Barnes and Noble (B&N) book stores said they might put themselves up for sale; as reported by the LA times on August 5th. The reason? Stiff competition from online retailers. The big question is why didn’t B&N react to it sooner? This trend has been ongoing for many years, how did it go unnoticed or unrecognized for so long? Didn’t they understand the implications? Now the B&N management team feels they may no longer be able to do an effective job and it would be in the share holders best interest to sell to those more capable. In short the present management is considering throwing in the towel and are now looking to move on. So how did it come to this?

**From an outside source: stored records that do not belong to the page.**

crystal, symmetry, system, method, remark, result
"AlN(10-10), with one NH2 on each top Al and one H on each top N", -, "reaction N-H* + HfCl4 → N-HfCl3* + HCl (first ligand exchange), 0.93 nm² cell", ωB97M-V//r2SCAN+rVV10, not checked against measurements; other bonds change too, "overall reaction energy, from separated reactants to separated products -0.61 eV; reaction energy ΔE, separated reactants → adsorbed products (before desorption) -1.75 eV; energy needed to release the adsorbed product into the gas phase 1.14 eV"
bare TiN(100), -, "reaction Ru(PhEt)(Et-chd) → Ru(PhEt)* + Et-chd* (Ru(PhEt)(Et-chd) = (1-ethyl-1,4-cyclohexadiene)(ethylbenzene)ruthenium) at a full inhibitor layer of acetylacetone (enol) (bound by Hacac → C5H7O2* + ½ H2; 3.4 per nm²), 1.78 nm² cell, gas at 10 Pa", transition-state theory on rev-vdW-DF2//r2SCAN+rVV10, "not checked against measurements; a surface atom is drawn up, over an unknown barrier; from a constrained structure, not a true saddle; its electronic state is in doubt; the final products' energy is unknown; with estimated vibrations", "log₁₀ of the net reaction rate per surface site (s⁻¹) at 150 °C, side reactions ignored -79.5; log₁₀ of the net reaction rate per surface site (s⁻¹) at 250 °C, side reactions ignored -64.6; log₁₀ of the net reaction rate per surface site (s⁻¹) at 350 °C, side reactions ignored -54.4"
SiH4 on Si(111) terminated by one CH3 group per surface Si atom, -, "molecular adsorption, coverage 0.87 nm⁻²", CCSD(T)-corrected RPA+rSE//r2SCAN+rVV10, not checked against measurements, "energy of adsorption, negative when adsorption is favorable -0.13 eV"
a-InGaZnO (In:Ga:Zn = 1:3:6), -, "Zn atom (bonded to 3 O; to 4 O without the defect; 2.38 Å from the defect) at an O vacancy holding one H (charge +1; as H on metal; the missing O was bonded to 1 Ga and 3 Zn; nearest metals Ga at 1.7 Å, Zn at 2.1 Å, Zn at 2.4 Å, Zn at 2.8 Å and Zn at 3.3 Å)", r2SCAN, "not checked against measurements; a learned potential made the glass; without the cell's charged background, about 0.2 eV higher per unit of positive charge; with the core hole its sign may differ", "ΔEB(Zn 1s, initial state) with respect to the pristine-film Zn average 0.67 eV; initial-state contribution to the Zn 1s binding energy shift, referenced to the same atom with no defect present 0.89 eV"
"hydroxylated α-cristobalite SiO2(101) (single silanols, 4.9 OH/nm²)", -, "reaction O-H* + NbF5 → O-NbF4* + HF (first ligand exchange), A_cell = 1.63 nm²", transition-state theory on HSE06-D3(BJ)//r2SCAN+rVV10 with a CCSD(T) cluster correction, r2SCAN+rVV10 missed its lab check on barriers; the products lie above the transition state, decadic logarithm of the rate of passage over the barrier (s⁻¹ per empty site) starting from gas at 1 Torr and 400 °C 4.3; log10 of the rate constant (s⁻¹) for reaction from the adsorbed state at 100 °C 2.9; log10 of the rate constant (s⁻¹) for reaction from the adsorbed state at 200 °C 4.8; log10 of the rate constant (s⁻¹) for reaction from the adsorbed state at 300 °C 6.1; log10 of the rate constant (s⁻¹) for reaction from the adsorbed state at 400 °C 6.9
4H-silicon carbide, -, "N_i center, 4H polytype, charge 0, spin 1/2, about Cs symmetry, nucleus: Si with 4 C at 1.79 to 1.88 Å, 1.79 Å from the atom with the most spin, mean of 2 alike", r2SCAN on HSE06 geometries, -, Voronoi spin population of the atom 0.005 electrons
gas-phase silylation reaction InCl3 + SiHCl3 → In(SiCl3)Cl2 + HCl, -, -, transition-state theory with Eckart tunneling on ωB97M-V//ωB97X-D3(BJ), not checked against measurements, log10 of the fraction of collisions leading to reaction at 100 °C (high-pressure limit) -26.3; log10 of the fraction of collisions leading to reaction at 200 °C (high-pressure limit) -21.9; log10 of the fraction of collisions leading to reaction at 300 °C (high-pressure limit) -19.0; log10 of the fraction of collisions leading to reaction at 400 °C (high-pressure limit) -17.0
wurtzite Al0.67Sc0.33N with Ca on 6.25% of the cation sites and compensating vacancies on 2.08% of the N sites, -, "fully relaxed Al29Sc16Ca3N47 supercell, one special quasi-random structure", HSE06 on r2SCAN+rVV10 geometries, this method missed its lab check, computed Eg (counting any defect levels) 3.43 eV
gas-phase reaction SiH2(NHtBu)2 + NH3 → SiH(NH2)(NHtBu)2 + H2, -, -, CCSD(T)//PBE0-D3(BJ), not checked against measurements; the barrier from the reactants' complex may be much higher, single-step enthalpy barrier at 298 K from separated reactants 140.6 kJ mol⁻¹
AlAs, F-43m, "O on As's site at the intrinsic stacking fault on (111), charge +1", PBEsol on r2SCAN geometries, not checked against measurements, "dopant segregation energy at the site closest to the fault plane, taken from the side of the polar fault with the lower dopant energy, negative values meaning segregation is favored -0.013 eV; minimum segregation energy over sites near the planar fault, for the side of the polar fault on which the defect has the lower energy, negative if bound to the fault -0.044 eV"
cyclo[CH2CHCHCHCHCH] adsorbed on Si-terminated C49-TiSi2(021) (axes a < c < b), -, -, rev-vdW-DF2, the surface itself rearranges, "Bader net charge Q_ads -1.54 e; ΔWF on adsorption, 1.36 nm² per adsorbate -0.52 eV; largest harmonic frequency of the adsorbed species 3090 cm^-1"
m-hafnia, -, "O_i center, overall spin moment 1 μB when the defect charge is -1, 0 μB when it is -2", HISS, one charge is never the lowest (negative U); such values missed their lab check, "reorganization energy in charge state -1, from the optimized geometry of charge state -2 1.73 eV; Huang–Rhys S of the final charge state -1 after a vertical transition at the geometry of charge state -2 59; effective vibrational quantum ħΩ at charge -1 along the generalized coordinate Q between charge states -1 and -2 26 meV; reorganization energy in charge state -2, from the optimized geometry of charge state -1 2.04 eV; Huang–Rhys S of the final charge state -2 after a vertical transition at the geometry of charge state -1 66; effective vibrational quantum ħΩ at charge -2 along the generalized coordinate Q between charge states -1 and -2 28 meV"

Spotting market trends takes a commitment from management to actively stay engaged and to listen to the feed back from all channels, internal and external. This sounds easy but in fact is not, as evidenced by the long list of companies that failed to see their own demise. To under score this point merely look at the companies that make up the Dow Jones Industrial average today and 10 years ago. You will immediately notice names that used to be household brands and are now gone. Go back 20 years and most of the Dow is completely different. These are blue chip companies, they are seen as the bedrock the economy is built on.
With the lightening speed of information and the now legendary desire for instant gratification, products and services can be released and taking market share within months, not the years it used to take. Large companies are notorious for moving on innovation with the speed of an ice age. Those days are over and it is going to take down a few more household names before the point is made. Trends can start very quickly and just as quickly take out an entire industry. Remember travel agents, TV repair shops, mom and pop hardware stores? Now people buy travel from discount sites, TV’s are disposable and the big box owns the hardware market. Sure there are exceptions and a person can even find that staple of 1800’s American life, a full service livery stable if he or she looked hard enough. The past is littered with countless examples, like a grave yard of businesses long forgotten, any out dated phone book, itself bordering on irrelevance, will show the names of the departed.

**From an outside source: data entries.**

Compound; Symmetry; Case; Method; Remark; Result
Pd3In; Pm-3m; -; MS2; -; density of states within about 0.4 eV of the Fermi level 0.758 states/eV per atom
BaAg7Zn5; Cm; In substituting for Ag (next to 6 Ag, 2 Ba and 4 Zn), 1 in 14; r2SCAN; -; density of states within about 0.4 eV of the Fermi level 0.336 states/eV per atom
Sc4Ir3; R-3m; La substituting for Sc (7-fold site), 1 out of 16; r2SCAN; -; density of states within about 0.4 eV of the Fermi level 0.467 states/eV per atom
Ni5Cu3In4; P3m1; Pd substituting for Cu (next to 5 In and 9 Ni), 1 out of 9; HSEsol; -; density of states within about 0.4 eV of the Fermi level 0.369 states/eV per atom
manganese aluminum; Pm-3m; Re substituting for Al, 1 out of 16; HISS; -; "density of states within about 0.4 eV of the Fermi level 0.299 states/eV per atom; spin polarisation near the Fermi level -14.24 %; largest spin moment on one atom 4.105 μB"
TaMn3; P3m1; neutral Ta monovacancy (next to 12 Mn and 4 Ta), 36-atom supercell; PBEsol; not the ground state; "density of states within about 0.4 eV of the Fermi level 1.280 states/eV per atom; spin polarisation near the Fermi level -4.31 %; net spin moment of the cell 8.462 μB; largest spin moment on one atom 2.837 μB"
Ba3Fe2InO9; P-3m1; Zn substituting for Fe, 1 out of 4; PBEsol+U; -; "density of states within about 0.4 eV of the Fermi level 0.588 states/eV per atom; spin polarisation near the Fermi level 0.40 %; net spin moment of the cell 10.66 μB; largest spin moment on one atom 3.515 μB"
TaNb5; F-43m; -; HISS; -; "density of states within about 0.4 eV of the Fermi level 0.733 states/eV per atom; shear modulus (Hill average) 52.76 GPa; Young's modulus (Hill average) 145.5 GPa; highest zone-centre vibration of the computed cell 345.6 cm⁻¹; energy of mixing from Nb and Ta in the Fd-3m structure -28.08 meV/atom; Poisson's ratio (Hill average) 0.379"
Zr8C3N4O; R-3m; Ge substituting for C, 1 out of 6; r2SCAN; -; density of states within about 0.4 eV of the Fermi level 0.276 states/eV per atom
Ba4SrIn6; P-6m2; Ga substituting for In (10-fold site), 1 in 18; PBEsol; -; density of states within about 0.4 eV of the Fermi level 0.695 states/eV per atom
HfNi2As2; P-3m1; Co substituting for Ni, 1 out of 12; HSE06; -; density of states within about 0.4 eV of the Fermi level 0.407 states/eV per atom
half-Heusler MgNiSb; -; Cd substituting for Mg, Cd doping level: 12.5%; PBEsol; -; density of states within about 0.4 eV of the Fermi level 0.464 states/eV per atom
Ti2ZnN; P63/mmc; Hg substituting for Zn, Hg doping level: 25%; AM05; -; density of states within about 0.4 eV of the Fermi level 0.546 states/eV per atom
ordered Ba0.8Sr0.2Au; P4/mmm; Cd substituting for Au (site 1 of 3), Cd doping level: 20%; r2SCAN+SOC; -; density of states within about 0.4 eV of the Fermi level 0.718 states/eV per atom
Nb5Se4; I4/m; -; r2SCAN; -; density of states within about 0.4 eV of the Fermi level 0.528 states/eV per atom
Pd5InGe; P4/mmm; -; r2SCAN+D3(BJ)-ATM+SOC; -; density of states within about 0.4 eV of the Fermi level 0.353 states/eV per atom
Sr4RuMnO8; Cmmm; -; PBEsol; not the ground state; "density of states within about 0.4 eV of the Fermi level 0.315 states/eV per atom; spin polarisation near the Fermi level -49.84 %; largest spin moment on one atom 2.416 μB"
Nb3Mo3SnGe; R3; -; SG4; -; density of states within about 0.4 eV of the Fermi level 0.478 states/eV per atom
Ag2AlTe3; Cc; neutral antisite Ag on the Al sublattice, 36-atom supercell; PBEsol; -; density of states within about 0.4 eV of the Fermi level 0.517 states/eV per atom
AgCuNiSn; R-3m; neutral Sn monovacancy (next to 2 Cu and 6 Ni), 32-atom supercell; r2SCAN; -; density of states within about 0.4 eV of the Fermi level 0.417 states/eV per atom
TaNb2MoAs4; P1; -; optPBE-vdW; -; "density of states within about 0.4 eV of the Fermi level 0.415 states/eV per atom; energy of mixing from NbMoAs2 and TaNbAs2 in the Pc structure 1.481 meV/atom"
HfTiInN; P-3m1; Nb substituting for Ti, 1 in 8; HSE06; -; density of states within about 0.4 eV of the Fermi level 0.311 states/eV per atom
CaRu2BGe2; P4/mmm; Fe substituting for Ru, 1 out of 8; r2SCAN; -; density of states within about 0.4 eV of the Fermi level 0.363 states/eV per atom
Fr2CuF6; Fm-3m; -; PBEsol; -; "density of states within about 0.4 eV of the Fermi level 0.340 states/eV per atom; spin polarisation near the Fermi level 83.02 %; largest spin moment on one atom 0.498 μB"
Pd4Cu3Ga; I4/mmm; neutral interstitial C atom, 32-atom supercell; r2SCAN+SOC; -; density of states within about 0.4 eV of the Fermi level 0.346 states/eV per atom
Hf2TaS3Se3; P3m1; neutral Se monovacancy (site 3 of 3), 36-atom supercell; HISS; -; density of states within about 0.4 eV of the Fermi level 0.243 states/eV per atom
CaIr4Si2; P42/mnm; neutral Ir vacancy, 28-atom cell; PBEsol; -; density of states within about 0.4 eV of the Fermi level 0.617 states/eV per atom
IrRhGe4; Fddd; Al substituting for Ge, 1 in 16; HSE06; -; density of states within about 0.4 eV of the Fermi level 0.337 states/eV per atom
TiRhCoZn; F-43m; neutral antisite Co on the Zn sublattice, 32-atom supercell; r2SCAN; -; "density of states within about 0.4 eV of the Fermi level 0.344 states/eV per atom; spin polarisation near the Fermi level 22.46 %; net spin moment of the cell 3.261 μB; largest spin moment on one atom 1.998 μB"
CsCl-type RhIn; Pm-3m; Nb substituting for Rh, 1 in 16; HSE12s; -; density of states within about 0.4 eV of the Fermi level 0.364 states/eV per atom
Ti3ZnCN; P-3m1; neutral N monovacancy, 48-atom supercell; HSE06; -; density of states within about 0.4 eV of the Fermi level 0.353 states/eV per atom
Pt2B; P63/mmc; Hf substituting for Pt, Hf doping level: 25%; HSE06; -; density of states within about 0.4 eV of the Fermi level 0.485 states/eV per atom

What can be done to stay ahead of trends and continue to be relevant? As with any aspect of a well run organization, systems have to be put in place. A first step would be a policy to encourage employees at all levels to speak up about changes in the market they are seeing from their vantage point. define what it is the company is looking for. Put together an information piece on spotting new developments that could change how business is done. From the way packages are handled to a competitors guarantee being upgraded. What specifically do employees need to be aware of? The senior managers need to do a Strengths, Weakness, Opportunity and Threat (SWOT) analysis quarterly to keep an eye on changes both internal and external. One person should be designated with bringing all the trend spotting information together and be held accountable by upper management. Reporting on trends should coincide with the quarterly performance results. In many cases one will compliment the other. If sales are down and the SWOT and market trend analysis shows strong competitor discounting or new product features then management has a good starting point to get back on plan.

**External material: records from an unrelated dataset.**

Computed values

| compound | system | theory | remark | result |
|---|---|---|---|---|
| TiN/o-Hf<sub>0.5</sub>Zr<sub>0.5</sub>O<sub>2</sub>/TiN stack in short circuit ((001)-oriented Pca2_1 film, Ti-terminated (111) electrodes) | 8 cation planes thick, ordered alloy, rock-salt TiN strained to fit the film, abrupt single-domain model, polarization counted from cubic fluorite, with 1/2 O added for each outermost cation at its top interface | LDA on r2SCAN+rVV10 geometries | not checked against measurements | interface-averaged electron Schottky barrier in the up-polarized state minus that in the down-polarized state 0.05 eV; excess energy of the P↑ state over the P↓ state 0.21 J/m² |
| a shorted capacitor of polar (Pca21) Hf0.5Zr0.5O2 (001) between Mo(110) electrodes | 8 cation planes thick, ordered alloy, bcc Mo strained to fit the film, abrupt single-domain model, polarization counted from cubic fluorite, with Nb in place of all the outermost cations and 1/2 O added for each outermost cation at its top interface | PBEsol on r2SCAN+rVV10 geometries | not checked against measurements | interface-averaged electron Schottky barrier in the up-polarized state minus that in the down-polarized state -0.10 eV; excess energy of the P↑ state over the P↓ state -0.64 J/m² |
| w-Al<sub>0.67</sub>Sc<sub>0.33</sub>N(0001) capacitor (Pt(111) electrodes, shorted, V = 0) | 8 cation planes thick, ordered alloy with zigzag chains of the rarer cation, fcc Pt strained to fit the film, abrupt single-domain model, with Al in place of all the outermost cations at its top interface | r2SCAN+rVV10 | not checked against measurements | interface-averaged electron Schottky barrier in the up-polarized state minus that in the down-polarized state -0.24 eV; excess energy of the P↑ state over the P↓ state 0.14 J/m²; bias V<sub>TE</sub> on the top electrode for degenerate ±P states (linear approximation) -0.07 V |
| polar Pca2_1 Hf<sub>0.5</sub>Zr<sub>0.5</sub>O<sub>2</sub>(001) slab between the (110) faces of two tungsten electrodes shorted together | 8 cation planes thick, ordered alloy, bcc W strained to fit the film, abrupt single-domain model, polarization counted from cubic fluorite, with 1/2 O removed and 1/2 N added for each outermost cation at its top interface | RPBE on r2SCAN+rVV10 geometries | not checked against measurements | interface-averaged electron Schottky barrier in the up-polarized state minus that in the down-polarized state -0.39 eV; excess energy of the P↑ state over the P↓ state 0.09 J/m² |
| w-Al<sub>0.67</sub>Sc<sub>0.33</sub>N(0001) capacitor (Al(111) electrodes, shorted, V = 0) | 8 cation planes thick, ordered alloy with zigzag chains of the rarer cation, fcc Al strained to fit the film, abrupt single-domain model, with 1 N removed and 1 O added for each outermost cation at its top interface | LDA on r2SCAN+rVV10 geometries | not checked against measurements; an electrode reconstructed; carriers spilled into the film in r2SCAN+rVV10, so barriers and fields reflect a pinned band edge, not the interface | interface-averaged electron Schottky barrier in the up-polarized state minus that in the down-polarized state -0.57 eV |
| metal–ferroelectric–metal stack (P4mm PbTiO<sub>3</sub> (001) film, IrAl (001) electrodes with Ir termination, short-circuited) | 16 cation planes thick, ending in TiO2 below and PbO above, CsCl-type IrAl strained to fit the film, abrupt single-domain model | TASK on r2SCAN+rVV10 geometries | not checked against measurements; the electrode is strained by up to 8.3%; carriers spilled into the film in r2SCAN+rVV10, so barriers and fields reflect a pinned band edge, not the interface | interface-averaged electron Schottky barrier in the up-polarized state minus that in the down-polarized state 0.62 eV |
| a shorted capacitor of tetragonal (P4mm) PbTiO3 (001) between Pt(001) electrodes | 17 cation planes thick, ending in TiO2, fcc Pt strained to fit the film, abrupt single-domain model, with Hf in place of all the outermost cations at its top interface | RPBE on r2SCAN+rVV10 geometries | not checked against measurements | interface-averaged electron Schottky barrier in the up-polarized state minus that in the down-polarized state 0.78 eV; excess energy of the P↑ state over the P↓ state -1.43 J/m² |
| polar Pca2_1 Hf<sub>0.5</sub>Zr<sub>0.5</sub>O<sub>2</sub>(111) slab between the (0001) faces of two ruthenium electrodes shorted together | 6 cation planes thick, ordered alloy, hcp Ru strained to fit the film, abrupt single-domain model, polarization counted from cubic fluorite, with 1 O added for each outermost cation at its top interface | RPBE on r2SCAN+rVV10 geometries | not checked against measurements | interface-averaged electron Schottky barrier in the up-polarized state minus that in the down-polarized state -0.06 eV; excess energy of the P↑ state over the P↓ state -0.49 J/m² |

The key benefit to putting this kind of system in place is that a company reduces the amount of time between a trend surfacing and the company reacting. Obviously not all changes are long term trends and many will just be flash in the pan fads. But the real trends will prove out as more data is gathered and certain topics repeat themselves over many quarters. It is said that you can’t manage what you don’t measure. Well there are ways to monitor for change and to spot trends, it is not a new science. The sad truth is that like most policies and procedures in an organization, they come from the top and are influenced by the company culture. The old adage of “don’t fix what is not broke” is a dangerous but unfortunately pervasive attitude in business today. Another mantra needs to replace it, ‘what got you here will not get you there”. Change has taken a quantum leap with the internet and in this global economy the sharks in the water are not only the competition but innovation that can make products or services obsolete almost overnight.